Using the sermon, give short answers to these questions.
(a) At which church was it delivered?
(b) From which Bible passage is its text taken?
(c) By what name have the words that Jesus offers to his disciples in the gospel of John come to be known?

# [Text]
◇ ◇ ◇

Sermon delivered at Lutheran Church of the Cross in Berkeley. 

May 1, 2016 - Sixth Sunday in Easter

"Parting Gift".  Text is from John 14:23-29

Click here for sermon audio





Good morning to you my sisters and brothers, saints and sinners, disciples of Christ and children of God.

Jesus continues to answer questions of his disciples in what has come to be known as the Farewell Discourse in the gospel of John, those words that he offers to his disciples to let them know what is to become of him and what they are to do when he is no longer physically with them. And although we are in the season of resurrection, the Easter season, the time between when the empty tomb was discovered and the time when Jesus finally ascends into heaven, there are some very good reasons why we have gone back in John to hear Jesus's words about his leaving. Because in this text, we can finally reflect on what it must have certainly meant to the disciples to have Jesus the man be gone from their presence at last, and yet what it means to have him yet walking alongside them.

◇ ◇ ◇

# [Extracted material]
Within r²SCAN+rVV10, GeAs2Te4 (space group R-3m, No. 166) is found to have an electrons per atom (filled shells, Ge 4s) of 1.8, a band centre from the valence band top (filled shells, Ge 4s) of -7.56 eV, an electrons per atom (filled shells, Ge 4p) of 2.2, a band centre from the valence band top (filled shells, Ge 4p) of -4.17 eV, an electrons per atom (filled shells, As 4s) of 1.9 and a band centre from the valence band top (filled shells, As 4s) of -10.98 eV.

Nb3InB2 (space group P63/mmc, No. 194) was studied in r²SCAN, where its electrons per atom (filled shells, Nb 4d) equals 4.1, its band centre from the Fermi level (filled shells, Nb 4d) equals -2.61 eV, its electrons per atom (filled shells, In 5s) equals 1.1, its band centre from the Fermi level (filled shells, In 5s) equals -5.38 eV, its electrons per atom (filled shells, In 5p) equals 2.1 and its band centre from the Fermi level (filled shells, In 5p) equals -2.62 eV.

Within r²SCAN, PdSnTe (space group Pbca) is found to have an electrons per atom (filled shells, Te 5s) of 1.8, a band centre from the Fermi level (filled shells, Te 5s) of -11.54 eV, an electrons per atom (filled shells, Te 5p) of 4.2 and a band centre from the Fermi level (filled shells, Te 5p) of -3.12 eV.

Within r²SCAN, CaLa2Ni8Pt (space group R-3m) is found to have an electrons per atom (filled shells, La 5d) of 2.5, a band centre from the Fermi level (filled shells, La 5d) of -2.95 eV, an electrons per atom (filled shells, La 4f) of 0.3, a band centre from the Fermi level (filled shells, La 4f) of -2.10 eV, an electrons per atom (filled shells, Ni 3d) of 8.9 and a band centre from the Fermi level (filled shells, Ni 3d) of -1.86 eV.

NiRu2B2 (space group P4/mbm, No. 127) was studied in r²SCAN, where its electrons per atom (filled shells, Ni 3d) equals 8.7, its band centre from the Fermi level (filled shells, Ni 3d) equals -2.55 eV, its electrons per atom (filled shells, Ru 4d) equals 7.2, its band centre from the Fermi level (filled shells, Ru 4d) equals -3.61 eV, its electrons per atom (filled shells, B 2p) equals 2.5 and its band centre from the Fermi level (filled shells, B 2p) equals -5.44 eV.

cerussite (PbCO3) was studied in r²SCAN, where its electrons per atom (filled shells, O 2p) equals 4.7 and its band centre from the valence band top (filled shells, O 2p) equals -3.13 eV.

Within r²SCAN, Fe4Pd15Zn (space group P4/mmm, No. 123) is found to have an electrons per atom (filled shells, Fe 3d) of 6.3, a band centre from the Fermi level (filled shells, Fe 3d) of -4.05 eV, an electrons per atom (filled shells, Pd 4d) of 9.3, a band centre from the Fermi level (filled shells, Pd 4d) of -2.90 eV, an electrons per atom (filled shells, Zn 3d) of 10 and a band centre from the Fermi level (filled shells, Zn 3d) of -6.98 eV.

Within r²SCAN, La4Pd5Cu2 (space group P2/m) is found to have an electrons per atom (filled shells, Cu 3d) of 9.7 and a band centre from the Fermi level (filled shells, Cu 3d) of -2.96 eV.

Within r²SCAN, TiPdAl5 (space group P4/mmm) is found to have an electrons per atom (filled shells, Ti 3d) of 3.1, a band centre from the Fermi level (filled shells, Ti 3d) of -2.08 eV, an electrons per atom (filled shells, Pd 4d) of 9.3, a band centre from the Fermi level (filled shells, Pd 4d) of -5.17 eV, an electrons per atom (filled shells, Al 3p) of 2.2 and a band centre from the Fermi level (filled shells, Al 3p) of -4.15 eV.

Within r²SCAN, Hf6In2N (space group Fm-3m, No. 225) is found to have an electrons per atom (filled shells, N 2p) of 4.1 and a band centre from the Fermi level (filled shells, N 2p) of -5.03 eV.

Within r²SCAN, TiVZn2 (space group P4/mmm, No. 123) is found to have an electrons per atom (filled shells, Ti 3d) of 3.2, a band centre from the Fermi level (filled shells, Ti 3d) of -1.58 eV, an electrons per atom (filled shells, V 3d) of 4.1, a band centre from the Fermi level (filled shells, V 3d) of -1.68 eV, an electrons per atom (filled shells, Zn 3d) of 9.9 and a band centre from the Fermi level (filled shells, Zn 3d) of -7.39 eV.

Within r²SCAN, Sr3Rh4Al12 (space group P63/mmc) is found to have an electrons per atom (filled shells, Rh 4d) of 8.5, a band centre from the Fermi level (filled shells, Rh 4d) of -2.99 eV, an electrons per atom (filled shells, Al 3p) of 2.2 and a band centre from the Fermi level (filled shells, Al 3p) of -3.46 eV.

First-principles data

Within hybrid DFT (HSE06), AgGeTaO5 (C2/c) is found to have a calculated least direct gap of 4.06 eV, a calculated band gap with spin-orbit coupling of 3.89 eV and a calculated least direct gap with spin-orbit coupling of 3.98 eV. orthorhombic potassium barium protactinium oxide (KBa2PaO5) (Immm) was studied in DFT (r2SCAN), where its calculated least direct gap equals 3.44 eV and its calculated band gap with spin-orbit coupling equals 3.01 eV. Within r2SCAN+rVV10, orthorhombic potassium tetrabromomercurate (Pbam) is found to have a calculated least direct gap of 2.46 eV and a calculated band gap with spin-orbit coupling of 2.19 eV. Within hybrid DFT (HSE06), CoV5(PO4)6 (P1) is found to have a calculated least direct gap of 0.70 eV. tetragonal copper scandium telluride (CuScTe2) (P-421m) was studied in hybrid DFT (HSE06), where its calculated least direct gap equals 0.99 eV, its calculated band gap with spin-orbit coupling equals 0.69 eV and its calculated least direct gap with spin-orbit coupling equals 0.73 eV. monoclinic lithium rhodium chloride (Li2RhCl6) (P21/c) was studied in hybrid DFT (HSE06), where its calculated least direct gap equals 1.49 eV. Within hybrid DFT (HSE06), InF3 (R-3c) is found to have a calculated least direct gap of 6.47 eV and a calculated band gap with spin-orbit coupling of 6.46 eV. In experiments on InF3 (R-3c), the band gap is 8.2 eV. rhombohedral calcium iridium fluoride (CaIrF6) (R-3) was studied in hybrid DFT (HSE06), where its calculated least direct gap equals 2.20 eV. triclinic KSbSe2 (P-1) was studied in hybrid DFT (HSE06), where its calculated least direct gap equals 2.13 eV, its calculated band gap with spin-orbit coupling equals 2.04 eV and its calculated least direct gap with spin-orbit coupling equals 2.08 eV. Within hybrid DFT (HSE06), rhombohedral BSeF (R3m) is found to have a calculated least direct gap of 5.10 eV, a calculated band gap with spin-orbit coupling of 3.92 eV and a calculated least direct gap with spin-orbit coupling of 4.97 eV. orthorhombic protactinium ruthenium vanadium oxide (PaRuV2O8) (Cmmm) was studied in hybrid DFT (HSE06), where its calculated least direct gap equals 1.60 eV. BaSiP2 (I-42d) was studied in hybrid DFT (HSE06), where its calculated least direct gap equals 1.41 eV and its calculated band gap with spin-orbit coupling equals 1.41 eV. rhombohedral lutetium bismuth oxide (LuBiO3) (R-3) was studied in hybrid DFT (HSE06), where its calculated least direct gap equals 3.70 eV, its calculated band gap with spin-orbit coupling equals 3.45 eV and its calculated least direct gap with spin-orbit coupling equals 3.45 eV. tetragonal radium mercury fluoride (RaHg2F8) (I422) was studied in hybrid DFT (HSE06), where its calculated least direct gap equals 2.37 eV and its calculated band gap with spin-orbit coupling equals 2.23 eV. Within hybrid DFT (HSE06), rhombohedral CsSbO3 (R-3) is found to have a calculated least direct gap of 4.59 eV, a calculated band gap with spin-orbit coupling of 4.39 eV and a calculated least direct gap with spin-orbit coupling of 4.56 eV. Within hybrid DFT (HSE06), MnGa2Br6Cl2 (C2/m) is found to have a calculated least direct gap of 4.11 eV. Within hybrid DFT (HSE06), LuY15O24 (C2) is found to have a calculated least direct gap of 5.66 eV, a calculated band gap with spin-orbit coupling of 5.61 eV and a calculated least direct gap with spin-orbit coupling of 5.64 eV. monoclinic ScSbSe3 (P21/m) was studied in hybrid DFT (HSE06), where its calculated least direct gap equals 1.48 eV, its calculated band gap with spin-orbit coupling equals 1.08 eV and its calculated least direct gap with spin-orbit coupling equals 1.44 eV. Within r2SCAN+U+rVV10, tetragonal manganese indium chloride (MnIn3Cl5) (I4/mcm) is found to have a calculated least direct gap of 2.09 eV. Within hybrid DFT (HSE06), rhombohedral copper cadmium phosphide (Cu2Cd3P10) (R3m) is found to have a calculated least direct gap of 1.66 eV and a calculated band gap with spin-orbit coupling of 1.47 eV. Within hybrid DFT (HSE06), monoclinic HgGeI4 (C2/m) is found to have a calculated least direct gap of 2.23 eV, a calculated band gap with spin-orbit coupling of 1.53 eV and a calculated least direct gap with spin-orbit coupling of 2.06 eV. trigonal cesium nickel iridium oxide (Cs2NiIrO6) (P-3m1) was studied in r2SCAN+U, where its calculated least direct gap equals 1.03 eV and its calculated band gap with spin-orbit coupling equals 0.75 eV. Within GW (G0W0 from r2SCAN), RbAuO2 (Cmcm) is found to have a calculated least direct gap of 4.56 eV, a quasiparticle weight at valence top of 0.75, a quasiparticle weight at conduction bottom of 0.78, a calculated band gap with spin-orbit coupling of 4.12 eV and a calculated least direct gap with spin-orbit coupling of 4.58 eV. Gd2S3-type yttrium oxide was studied in hybrid DFT (HSE06), where its calculated least direct gap equals 4.28 eV and its calculated band gap with spin-orbit coupling equals 4.27 eV. Experimentally, Y2O3 (Ia-3) has a band gap of 5.6 eV (approximate) and a band gap of 5.6 eV (approximate value). CaZnSnF6 (P312) was studied in hybrid DFT (HSE06), where its calculated least direct gap equals 5.14 eV, its calculated band gap with spin-orbit coupling equals 4.84 eV and its calculated least direct gap with spin-orbit coupling equals 5.11 eV. trigonal Mo2TeS3 (P3m1) was studied in hybrid DFT (HSE06), where its calculated least direct gap equals 1.14 eV, its calculated band gap with spin-orbit coupling equals 0.56 eV and its calculated least direct gap with spin-orbit coupling equals 1.00 eV. trigonal cesium thallium hafnium bromide (CsTlHfBr6) (P-31c) was studied in r2SCAN+rVV10, where its calculated least direct gap equals 3.65 eV and its calculated band gap with spin-orbit coupling equals 3.40 eV. Within hybrid DFT (HSE06), monoclinic C14H15NOS (Pc) is found to have a calculated least direct gap of 4.49 eV and a calculated band gap with spin-orbit coupling of 4.49 eV. Within hybrid DFT (HSE06), U3O8 (Cmcm) is found to have a calculated least direct gap of 2.97 eV. monoclinic KPHSe3 (C2/m) was studied in r2SCAN+rVV10, where its calculated least direct gap equals 1.36 eV. Li5VO(PO4)2 (Ibam) was studied in hybrid DFT (HSE06), where its calculated least direct gap equals 3.07 eV. orthorhombic potassium thallium copper bromide (KTlCu2Br4) (I222) was studied in hybrid DFT (HSE06), where its calculated least direct gap equals 3.87 eV, its calculated band gap with spin-orbit coupling equals 3.17 eV and its calculated least direct gap with spin-orbit coupling equals 3.17 eV.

◇ ◇ ◇

# [Solution for this exercise]
(a) Lutheran Church of the Cross in Berkeley
(b) John 14:23-29
(c) The Farewell Discourse